**PROBLEM DETAILS**
Copy all lines in the data that contain the string "What".
+++ DATASET EXTRACT +++
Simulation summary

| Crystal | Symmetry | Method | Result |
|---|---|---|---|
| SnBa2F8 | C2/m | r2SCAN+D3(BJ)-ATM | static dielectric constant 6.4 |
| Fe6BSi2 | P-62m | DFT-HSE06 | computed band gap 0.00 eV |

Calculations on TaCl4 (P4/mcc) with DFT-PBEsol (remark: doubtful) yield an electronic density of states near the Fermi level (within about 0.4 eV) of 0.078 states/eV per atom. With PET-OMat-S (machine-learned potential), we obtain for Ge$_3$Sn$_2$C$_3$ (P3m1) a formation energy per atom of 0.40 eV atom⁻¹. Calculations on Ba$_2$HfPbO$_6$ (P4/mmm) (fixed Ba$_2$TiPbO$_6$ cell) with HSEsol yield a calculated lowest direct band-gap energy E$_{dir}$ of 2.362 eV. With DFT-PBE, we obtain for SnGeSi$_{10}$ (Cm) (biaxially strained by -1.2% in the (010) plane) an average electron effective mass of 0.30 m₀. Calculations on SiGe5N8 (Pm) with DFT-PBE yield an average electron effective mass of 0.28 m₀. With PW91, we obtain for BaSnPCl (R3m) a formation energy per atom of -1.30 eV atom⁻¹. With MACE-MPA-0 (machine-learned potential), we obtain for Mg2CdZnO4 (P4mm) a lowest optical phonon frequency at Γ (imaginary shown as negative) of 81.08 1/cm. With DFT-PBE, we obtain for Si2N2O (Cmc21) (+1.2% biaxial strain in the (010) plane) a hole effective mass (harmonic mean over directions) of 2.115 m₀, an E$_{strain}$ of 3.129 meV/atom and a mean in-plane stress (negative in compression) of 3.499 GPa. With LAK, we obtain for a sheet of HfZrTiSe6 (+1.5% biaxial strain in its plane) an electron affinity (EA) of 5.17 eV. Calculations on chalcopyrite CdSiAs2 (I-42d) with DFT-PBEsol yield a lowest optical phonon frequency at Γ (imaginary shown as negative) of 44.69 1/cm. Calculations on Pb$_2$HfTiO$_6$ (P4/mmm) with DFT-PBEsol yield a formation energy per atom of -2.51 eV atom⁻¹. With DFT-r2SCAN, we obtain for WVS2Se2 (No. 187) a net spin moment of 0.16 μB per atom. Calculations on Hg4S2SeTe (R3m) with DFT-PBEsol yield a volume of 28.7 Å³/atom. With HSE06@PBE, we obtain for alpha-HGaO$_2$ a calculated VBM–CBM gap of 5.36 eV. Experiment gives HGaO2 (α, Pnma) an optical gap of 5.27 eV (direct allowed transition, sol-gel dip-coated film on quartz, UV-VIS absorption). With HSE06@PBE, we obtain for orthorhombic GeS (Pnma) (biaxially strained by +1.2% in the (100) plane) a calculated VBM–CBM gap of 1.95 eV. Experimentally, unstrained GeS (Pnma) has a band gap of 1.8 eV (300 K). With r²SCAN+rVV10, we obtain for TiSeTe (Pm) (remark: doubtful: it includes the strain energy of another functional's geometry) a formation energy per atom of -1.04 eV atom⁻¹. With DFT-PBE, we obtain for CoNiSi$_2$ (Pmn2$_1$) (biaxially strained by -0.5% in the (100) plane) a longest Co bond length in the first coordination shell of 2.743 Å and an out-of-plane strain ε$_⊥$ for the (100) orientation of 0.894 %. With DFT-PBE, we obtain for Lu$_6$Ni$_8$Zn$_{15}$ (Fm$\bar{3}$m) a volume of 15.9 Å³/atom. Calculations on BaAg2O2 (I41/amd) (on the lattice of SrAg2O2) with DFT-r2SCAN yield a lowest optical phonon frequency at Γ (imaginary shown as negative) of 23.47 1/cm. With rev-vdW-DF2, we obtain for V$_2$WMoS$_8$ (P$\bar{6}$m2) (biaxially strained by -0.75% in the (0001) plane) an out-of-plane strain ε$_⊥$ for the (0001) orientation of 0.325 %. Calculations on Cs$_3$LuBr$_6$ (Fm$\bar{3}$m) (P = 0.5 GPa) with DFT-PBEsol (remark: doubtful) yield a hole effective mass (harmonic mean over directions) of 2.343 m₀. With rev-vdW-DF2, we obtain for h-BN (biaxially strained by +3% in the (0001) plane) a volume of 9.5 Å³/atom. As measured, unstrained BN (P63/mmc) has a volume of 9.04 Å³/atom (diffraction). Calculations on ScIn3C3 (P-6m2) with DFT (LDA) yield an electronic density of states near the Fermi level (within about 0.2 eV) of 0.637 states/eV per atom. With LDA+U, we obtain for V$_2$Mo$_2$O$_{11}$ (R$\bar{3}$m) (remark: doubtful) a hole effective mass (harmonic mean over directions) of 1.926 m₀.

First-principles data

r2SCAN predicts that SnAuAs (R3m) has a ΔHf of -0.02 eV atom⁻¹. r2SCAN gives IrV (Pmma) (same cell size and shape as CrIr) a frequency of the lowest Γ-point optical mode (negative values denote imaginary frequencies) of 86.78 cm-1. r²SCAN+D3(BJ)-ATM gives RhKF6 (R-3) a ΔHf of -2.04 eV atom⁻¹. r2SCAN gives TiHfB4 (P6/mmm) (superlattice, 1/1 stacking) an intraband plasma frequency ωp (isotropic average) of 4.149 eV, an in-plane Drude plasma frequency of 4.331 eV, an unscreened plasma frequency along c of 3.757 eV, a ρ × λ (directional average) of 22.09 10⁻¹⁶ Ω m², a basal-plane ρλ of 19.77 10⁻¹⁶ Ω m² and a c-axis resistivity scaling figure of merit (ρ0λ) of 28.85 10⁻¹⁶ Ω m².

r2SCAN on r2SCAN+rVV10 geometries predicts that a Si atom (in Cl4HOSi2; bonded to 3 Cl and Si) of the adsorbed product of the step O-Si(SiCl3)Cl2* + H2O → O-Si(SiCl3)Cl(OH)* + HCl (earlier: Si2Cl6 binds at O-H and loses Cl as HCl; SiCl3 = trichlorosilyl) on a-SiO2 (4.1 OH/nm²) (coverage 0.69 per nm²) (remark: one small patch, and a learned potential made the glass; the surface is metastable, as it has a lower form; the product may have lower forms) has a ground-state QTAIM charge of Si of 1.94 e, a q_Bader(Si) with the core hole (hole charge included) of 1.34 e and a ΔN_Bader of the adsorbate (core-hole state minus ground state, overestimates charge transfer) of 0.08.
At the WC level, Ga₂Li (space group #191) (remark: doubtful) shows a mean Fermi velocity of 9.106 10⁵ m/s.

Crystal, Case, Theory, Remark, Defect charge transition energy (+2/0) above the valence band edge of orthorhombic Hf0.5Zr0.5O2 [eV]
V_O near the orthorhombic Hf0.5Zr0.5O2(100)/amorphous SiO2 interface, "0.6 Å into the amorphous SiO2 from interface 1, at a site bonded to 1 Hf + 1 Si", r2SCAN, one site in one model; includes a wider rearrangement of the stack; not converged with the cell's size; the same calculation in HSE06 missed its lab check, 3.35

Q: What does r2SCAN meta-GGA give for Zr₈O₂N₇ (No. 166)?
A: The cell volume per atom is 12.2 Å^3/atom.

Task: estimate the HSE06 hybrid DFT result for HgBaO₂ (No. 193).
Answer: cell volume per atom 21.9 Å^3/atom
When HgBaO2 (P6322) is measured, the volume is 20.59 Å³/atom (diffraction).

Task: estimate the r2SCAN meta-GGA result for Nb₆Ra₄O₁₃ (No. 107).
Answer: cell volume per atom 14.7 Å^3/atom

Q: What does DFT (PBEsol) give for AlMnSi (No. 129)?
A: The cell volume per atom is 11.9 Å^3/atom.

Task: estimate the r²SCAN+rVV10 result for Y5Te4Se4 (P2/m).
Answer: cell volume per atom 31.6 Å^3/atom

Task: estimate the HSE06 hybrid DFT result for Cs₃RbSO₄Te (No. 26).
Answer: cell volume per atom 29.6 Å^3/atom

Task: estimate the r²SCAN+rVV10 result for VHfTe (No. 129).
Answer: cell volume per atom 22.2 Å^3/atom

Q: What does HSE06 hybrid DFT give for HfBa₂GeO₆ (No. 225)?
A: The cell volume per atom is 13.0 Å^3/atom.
+++
**PROBLEM SOLUTION**
Q: What does r2SCAN meta-GGA give for Zr₈O₂N₇ (No. 166)?
Q: What does DFT (PBEsol) give for AlMnSi (No. 129)?
Q: What does HSE06 hybrid DFT give for HfBa₂GeO₆ (No. 225)?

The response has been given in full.